In Germany, Traven, under the name Ret Marut, wrote mainly short stories as a sideline to five activities: merchant seaman, acting, directing, producing a political magazine and practicing revolutionary politics. In Mexico, he emerged as a fully fledged novelist under the name of B. Traven. He wrote his first five novels from the perspective of a member of the European underclass, which were partly autobiographical. His first book is about a sailor without documents who survives a shipwreck (Death Ship). In the next two books the hero is a foreign worker without documents in post WWI Mexico (Cottonpickers and Treasure of the Sierra Madre). His next two books are as a foreign observer of indigenous Mexicans (Bridge in the Jungle) and, finally, the clash of cultures between a traditional Indian community leader and a foreign capitalist (White Rose).
The following six books are a carefully planned cycle. Continuing as a champion of the oppressed, but this time of Mexico, not Europe, he describes the revolt of the Indians exploited in the logging camps (Monterías) in Chiapas, who finally rebel and revenge themselves on their masters. An epic masterpiece. In his last book, Aslan Norval, published 20 years after his previous one, he returns to autobiography describing a young female entrepreneur married to an older man who attempts to put together a major infrastructure project in the USA, with all the personal, economic, social and political problems that she is forced to confront.
SHORT STORIES
As Ret Marut in Germany, Traven produced short stories on a variety of subjects in a variety of styles.
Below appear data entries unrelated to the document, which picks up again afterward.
Calculated properties

Task: estimate the PET-OMAD-S (machine-learned potential) result for SnTiS₄ [Imma, no. 74] (+1% [100] uniaxial strain).
Answer: energy difference ΔE with respect to the unstrained lattice 0.531 meV per atom and applied uniaxial stress (σ > 0 for tension) 0.806 GPa

Task: estimate the PBE+D3(BJ) result for Ga₄TeSe₃ [P2/m, no. 10] (+3% (001) biaxial strain).
Answer: energy difference ΔE with respect to the unstrained lattice 13.30 meV per atom and avg. in-plane stress (+ = tension) 2.657 GPa

Q: What does DFT-PBEsol give for KLaRu2O6 [I-42m] (+0.75% biaxial strain in the (001) plane) (remark: doubtful)?
A: The energy difference ΔE with respect to the unstrained lattice is 0.689 meV per atom and the avg. in-plane stress (+ = tension) is -0.367 GPa.

Task: estimate the PBE+D3 result for Zn2SeTe [P3m1] (-1.5% biaxial strain in the (11-20) plane, other dimensions held).
Answer: energy difference ΔE with respect to the unstrained lattice 4.339 meV per atom and avg. in-plane stress (+ = tension) -1.905 GPa

Task: estimate the GFN1-xTB (tight binding) result for Sn₃Ge₃Si₄ [Imm2, no. 44] (-1.5% (001) biaxial strain).
Answer: energy difference ΔE with respect to the unstrained lattice 3.347 meV per atom and avg. in-plane stress (+ = tension) -1.272 GPa

Q: What does SevenNet-0 (machine-learned potential) give for VTiBa₂S₆ [P3̄m1, no. 164] (+1% (0001) biaxial strain)?
A: The energy difference ΔE with respect to the unstrained lattice is 1.124 meV per atom and the avg. in-plane stress (+ = tension) is 0.757 GPa.

Q: What does DFT-PBEsol give for Zn₂CdMgO₄ [Amm2, no. 38] (+1% [100] uniaxial strain)?
A: The energy difference ΔE with respect to the unstrained lattice is 0.341 meV per atom and the applied uniaxial stress (σ > 0 for tension) is 0.896 GPa.

Task: estimate the PET-MAD-S 1.6 (machine-learned potential) result for GeNiSi [F4̄3m, no. 216] (-2% (001) biaxial strain).
Answer: energy difference ΔE with respect to the unstrained lattice 7.435 meV per atom and avg. in-plane stress (+ = tension) -4.252 GPa

Task: estimate the EAM (force field) result for Fe₅Ti₃ [Im3̄m, no. 229] (-3% (001) biaxial strain).
Answer: energy difference ΔE with respect to the unstrained lattice 11.24 meV per atom and avg. in-plane stress (+ = tension) -4.219 GPa

Q: What does DFT-PBE give for BiSrBa [Imm2, no. 44] (-1.2% (100) biaxial strain)?
A: The energy difference ΔE with respect to the unstrained lattice is 2.711 meV per atom and the avg. in-plane stress (+ = tension) is -0.756 GPa.

Task: estimate the PET-OMat-S (machine-learned potential) result for α-Si₃N₄ (-1% (0001) biaxial strain).
Answer: energy difference ΔE with respect to the unstrained lattice 3.167 meV per atom and avg. in-plane stress (+ = tension) -4.771 GPa

Q: What does DFT-PBEsol give for Ge₃Si [Cm, no. 8] ((001) plane strained biaxially by +3%, remaining dimensions unchanged) (remark: doubtful)?
A: The energy difference ΔE with respect to the unstrained lattice is 21.14 meV per atom.

Task: estimate the PBE+D3(BJ) result for Sn₂Ti₂S₇Se [P3m1, no. 156] (+1.6% strain along [11̄00], no Poisson relaxation) (remark: doubtful: the cells may differ in a second way, such as a distortion that only some of them made, so their differences needn't come from the stated change).
Answer: energy difference ΔE with respect to the unstrained lattice 1.653 meV per atom and applied uniaxial stress (σ > 0 for tension) 1.867 GPa

Task: estimate the PET-MAD-S 1.6+D3(BJ) (machine-learned potential) result for trigonal Se (+1.6% (0001) biaxial strain) (remark: doubtful: it relaxed to a cell whose proportions differ from the given one's by over 8%).
Answer: energy difference ΔE with respect to the unstrained lattice 0.791 meV per atom and avg. in-plane stress (+ = tension) 0.251 GPa

Task: estimate the PET-OMat-S (machine-learned potential) result for tetragonal VLaO₄ [I4₁/amd, no. 141] (-1% (100) biaxial strain).
Answer: energy difference ΔE with respect to the unstrained lattice 2.600 meV per atom and avg. in-plane stress (+ = tension) -2.740 GPa

Task: estimate the PET-OMat-S+D3(BJ) (machine-learned potential) result for Hg₄CdTe₅ [I4̄m2, no. 119] (+1.5% (100) biaxial strain).
Answer: energy difference ΔE with respect to the unstrained lattice 3.193 meV per atom and avg. in-plane stress (+ = tension) 0.958 GPa

Task: estimate the PET-OMAD-S (machine-learned potential) result for AlGa₂P₃ [C222, no. 21] (-3% (010) biaxial strain).
Answer: energy difference ΔE with respect to the unstrained lattice 14.50 meV per atom and avg. in-plane stress (+ = tension) -3.946 GPa

Task: estimate the Stillinger-Weber (force field) result for Zn₅SeTe₄ [Imm2, no. 44] (+2.25% (001) biaxial strain).
Answer: energy difference ΔE with respect to the unstrained lattice 6.968 meV per atom and avg. in-plane stress (+ = tension) 1.783 GPa

Q: What does CHGNet 0.3.0 (machine-learned potential) give for Mn2AlO4 [Imma] (+0.5% biaxial strain in the (001) plane)?
A: The energy difference ΔE with respect to the unstrained lattice is 0.201 meV per atom and the avg. in-plane stress (+ = tension) is 0.593 GPa.

Task: estimate the PET-OMat-S (machine-learned potential) result for Al₄GeSiS₁₀ [Pmn2₁, no. 31] (+0.8% (001) biaxial strain).
Answer: energy difference ΔE with respect to the unstrained lattice 0.900 meV per atom and avg. in-plane stress (+ = tension) 0.820 GPa

Task: estimate the PET-OMat-S (machine-learned potential) result for NbSiC₂ [P3m1, no. 156] ((112̄0) plane strained biaxially by +2.4%, remaining dimensions unchanged).
Answer: energy difference ΔE with respect to the unstrained lattice 19.95 meV per atom and avg. in-plane stress (+ = tension) 10.19 GPa

Task: estimate the MACE-MPA-0 (machine-learned potential) result for Ga2NP [P3m1] (-1% biaxial strain in the (0001) plane).
Answer: energy difference ΔE with respect to the unstrained lattice 1.310 meV per atom and avg. in-plane stress (+ = tension) -1.306 GPa

Task: estimate the GFN1-xTB (tight binding) result for rhombohedral Bi2Se3 [R-3m] (+3% biaxial strain in the (0001) plane, other dimensions held).
Answer: energy difference ΔE with respect to the unstrained lattice 14.85 meV per atom and avg. in-plane stress (+ = tension) 2.840 GPa

Q: What does PET-OMat-S (machine-learned potential) give for Mn₄MgS₆ [R3̄, no. 148] ((0001) plane strained biaxially by -3.6%, remaining dimensions unchanged)?
A: The energy difference ΔE with respect to the unstrained lattice is 9.286 meV per atom and the avg. in-plane stress (+ = tension) is -1.895 GPa.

In Mexico, as B. Traven, his crafting of short stories was an act of literary alchemy – transforming raw encounters from Mexican cantinas, jungle trails, and port cities into tightly coiled narratives. Each tale functioned as both a polished gem of fiction and a smuggled manifesto. His pseudonymous identity enabled him to channel the voices of oppressed miners, rebellious peasants, and doomed adventurers with unsettling authenticity.